Meals in Kabul restaurants: separate dining rooms for men and women
KabulNot so long ago, going to a restaurant for me was not just about going to a public place; it was a way to breathe. Among the smell of hot rice and fresh bread, among the clinking of spoons and laughter, I could, for a few hours, forget what was happening outside those walls. For my generation -I am 25-, restaurants were something between home and the outside world; a space where family, partners, and friends could sit together and simply be “normal.”
Over the past twenty years, going to a restaurant has become one of the few leisure options available in a country like Afghanistan. Even after the Taliban returned, for a while, restaurants were among the few places that remained largely unchanged. Girls and boys sat together, families ate side by side, and the Taliban for the Promotion of Virtue and Prevention of Vice” officers rarely entered these spaces. I still don’t know exactly why; perhaps they were too busy enforcing restrictions elsewhere, or perhaps the rumors were true and some restaurant owners paid them off to avoid trouble. Whatever the reason, for a time, restaurants were the last semi-normal spaces in the Afghan capital. But even this has now changed.
A few months ago, after a long time, I went to a restaurant in Shahr-e-New in Kabul. From the moment I entered, I realized the space had completely changed. The garden area, which used to be where families sat, had become entirely “women-only", and men were not allowed to enter. I was with my family, but my father and brothers were not allowed to sit in the garden.

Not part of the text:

the orthorhombic KNbO3(100) surface (a half-occupied layer of KO termination above NbO2, from the bulk band edges) was studied in hybrid DFT (HSE06), where its electron affinity equals 2.23 eV.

We were told: “Ladies stay here, gentlemen go to the men’s section.”
Nonsense
It had nonsense. We were a family, yet it was as if we had to split ourselves just to be allowed to sit. When we protested, the staff said: “Go to the second hall; that’s for families”. But that “second hall” was an enclosed space. In the summer heat, I wanted to sit among flowers, under the shade of trees, enjoying the fresh air with my family. But we had to choose between fresh air and being together. In the end, we entered the enclosed hall.
Inside, the restaurant was divided by wooden walls. Walls that separated not just space, but people. When we sat down, the first question that came to my mind was: “Do the Promotion of Virtue officers come here too?”. I asked the waiter. Calmly, he said: “Yes, every week. The timing is unpredictable, so we’re always on alert”. If a woman was with a man who wasn't a relative—that is, her father, brother, or husband—she was forced to sit somewhere else and keep the distance. And not only that: even men and women who belonged to the same family had to prove it with an identity document or a wedding photo. The Taliban checked this table by table.
Just this week, at the insistence of a friend, I went back to the same restaurant. It was cold, so this time we went straight to the family section. As we sat talking about life, the table next to us became crowded: two girls and two boys with a birthday cake. It was one of the girls’ birthdays. Her boyfriend wanted to sit next to her and take a photo. The waiter stepped forward and said: “Do not sit together”. His voice was loud enough that my friend and I looked over unconsciously. You could read both of their frustration and humiliation on their faces. The boy asked “why don’t you allow it?”. The waiter said: “Last month, another branch of this restaurant was closed just because a photo of a girl and boy sitting together was posted on Facebook”. I couldn't believe it. A simple photo could lead to the closure of a place and the destruction of many livelihoods.
When I left the restaurant, the air was cold, but what weighed heavier than the chill was the heaviness pressing on my chest. I looked at the city lights; the same Kabul, the same streets, the same buildings… but something in this city was no longer the same: we constantly feel watched.
Perhaps one day, I will be able to sit with my family, under the trees, without fear of someone arriving, just eating and laughing. But for now, every time I enter a restaurant, more than hunger, I feel the emptiness of longing for a normal life.